The transport of living horses over such long distances and in such appalling conditions is, amongst other things, a cultural issue. Horses are an integral part of Polish heritage and culture and have been favoured animals throughout the country’s history. The close relationship between horses and Polish soldiers has always been a very special one - so much so that traditionally, horses were always present at the funeral of their fallen rider. On the land, they have always been seen as hard-working helpers of farmers.
Poland has attained great respect among the countries of the world, largely because of its strenuous efforts to build a society founded on humane principles. The horror of live exports strikes a serious blow against this image.
Following the implementation of the Animal Welfare Act two years ago, there have been no noticeable improvements in the way farmed animals are treated, especially so in the treatment of horses who make up the live export trade.
Poland’s background is different to that of any other western country. The history of the past 200 years has been one of invasions, wars, uprisings, holocaust and totalitarianism. Violation of human rights became commonplace and perhaps this has been reflected in the way farmed animals were treated. Fortunately, all that is now changing as the country prepares for access to the EU.

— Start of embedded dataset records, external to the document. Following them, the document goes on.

Ca₂Ag₃GaGe₄ (space group P-4m2)
functional: DFT-r2SCAN
mean atoms-in-molecules (AIM) charge on Ca: 1.44 e
mean atoms-in-molecules (AIM) charge on Ag: -0.45 e
mean atoms-in-molecules (AIM) charge on Ga: 0.20 e
mean atoms-in-molecules (AIM) charge on Ge: -0.43 e

KInW₂O₈ (space group P-3m1)
functional: DFT-HSE06
calculated direct gap E_g^dir: 6.33 eV
calculated E_gap with SO coupling: 6.26 eV
calculated smallest direct gap including spin–orbit coupling (SOC): 6.31 eV

Sc₄PdAl (space group F-43m)
functional: DFT-r2SCAN
volume per atom: 21.2 A^3/atom

La₂Ir₂Sn (space group Immm)
functional: DFT-r2SCAN
reflectivity for light of wavelength 450 nm: 46 %
reflectivity for light of wavelength 550 nm: 45 %
reflectivity for light of wavelength 633 nm: 48 %
reflectivity for light of wavelength 650 nm: 51 %

CuZnF₅ (space group C2/c)
functional: DFT-r2SCAN
mean Bader atomic volume of copper: 7.0 Å3
mean Bader atomic volume of zinc: 8.6 Å3
mean Bader atomic volume of fluorine: 13.3 Å3

Mn₃FeNb₈O₂₄ (space group P2)
functional: r2SCAN+U
energy above the ground-state hull: 1 meV atom⁻¹
calculated density: 5.30 g/cm^3

Ba₂Pt₃Sn₄Ge (space group P-4m2)
functional: DFT-r2SCAN
Ge quadrupolar coupling constant C_Q (absolute value): 70.8 MHz
highest zero-field quadrupole resonance frequency of the Ge nuclei: 11.8 MHz

CrNiSi (space group P-62m)
functional: DFT-r2SCAN
3d-projected local density of states at the Fermi level per eV per chromium atom: 0.62
3d-projected local density of states at the Fermi level per eV per nickel atom: 0.25
3p-projected local density of states at the Fermi level per eV per silicon atom: 0.17

Rb₂KTlCl₆ (space group P2₁/c)
functional: DFT-r2SCAN
r2SCAN E_g w/o SOC: 3.08 eV

Mn₃Pd₅ (space group Cmmm)
functional: DFT-r2SCAN
electronic DOS at the Fermi energy: 0.29 per eV per atom

A-site-ordered perovskite SrCu₃Ru₄O₁₂
functional: DFT-r2SCAN
mean Bader atomic volume of strontium: 13.8 Å3
mean Bader atomic volume of copper: 9.3 Å3
mean Bader atomic volume of ruthenium: 10.6 Å3
mean Bader atomic volume of oxygen: 10.2 Å3

ordered LaZn₂In₁.₅Al₀.₅ (space group P-4m2)
functional: DFT-r2SCAN
electronic DOS at the Fermi energy: 0.31 per eV per atom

There is now a legal and moral imperative to accept and implement international standards for the treatment of animals. It is not simply a question of laws, codes of practice and regulations, it is also essential to take account of public opinion. It is public opinion which has brought about improvements in animal welfare and public opinion in the EU is still ahead of both its legislators and the law. The people of Europe are increasingly demanding and end to the cruel and inhumane treatment of animals in every area and Poland must take cognisance of this.
In Poland, the traditional differences between village and city life and mentality is disappearing fast. In rural areas, levels of education for young people are the same as in cities. The younger generation is forsaking its traditional, rural occupations, which clearly has some negative aspects. However, moving away from traditional farming societies has altered their traditionally low image of and respect for farmed animals. The new young generation no longer sees farmed animals solely as a food source. They are establishing emotional links with animals, no longer see them merely as objects and are beginning to embrace the language of animal rights.

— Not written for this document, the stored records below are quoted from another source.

First-principles data

SnPbSeTe in Pm by r2SCAN+rVV10 → average distance from the Pb site to its 3 nearest neighbors 3.075 Å
Pb₂SiN₂Cl₂ in C2/m by DFT (PBE) → average distance from the Pb site to its 3 nearest neighbors 2.452 Å
Sn₂Pb₂SeTe₃ in Pm by rev-vdW-DF2 → average distance from the Pb site to its 3 nearest neighbors 3.082 Å
SnPb₃Se₂Te₂ in Pm by rev-vdW-DF2 → average distance from the Pb site to its 3 nearest neighbors 3.107 Å
Pb₄SSeTe₂ in Pm by rev-vdW-DF2 → average distance from the Pb site to its 3 nearest neighbors 3.051 Å
Pb₈SSe₅Te₂ in Pm by rev-vdW-DF2 → average distance from the Pb site to its 3 nearest neighbors 3.064 Å
Sn₂Pb₆Se₅Te₃ in Pm by rVV10 → average distance from the Pb site to its 3 nearest neighbors 3.111 Å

These changes may rapidly increase through the introduction of animal rights debates into high school and college education. The Animal Welfare Act of 1997 obliges all types of Polish schools to have classes in animal rights - but this is another part of the Act yet to be implemented. A growing understanding of other’s people’s attitudes to animals cannot help but inform the debate which is taking place.
In Poland, eating horsemeat has traditionally been frowned on and yet the common denominator for all horses is the slaughterhouse. However, the unspeakable levels of pain and suffering involved in long-distance transportation of living horse are simply not acceptable. Young, old, healthy, sick - they are all sent on these agonising journeys. Slaughter has become an easy way for Poland to get rid of its surplus horses, quickly and for a profit.
We say that Poland’s horses deserve better than this. Poles owe it to their horses to respect them and to retire them rather than subject them to these horrific journey’s to the slaughterhouse. We believe that the practice of slaughtering pregnant mares and foals and forcibly prolonging the suffering of sick, dying, and injured horses is, quite simply, inexcusable. The few pounds earned from it can be seen as, literally, blood money.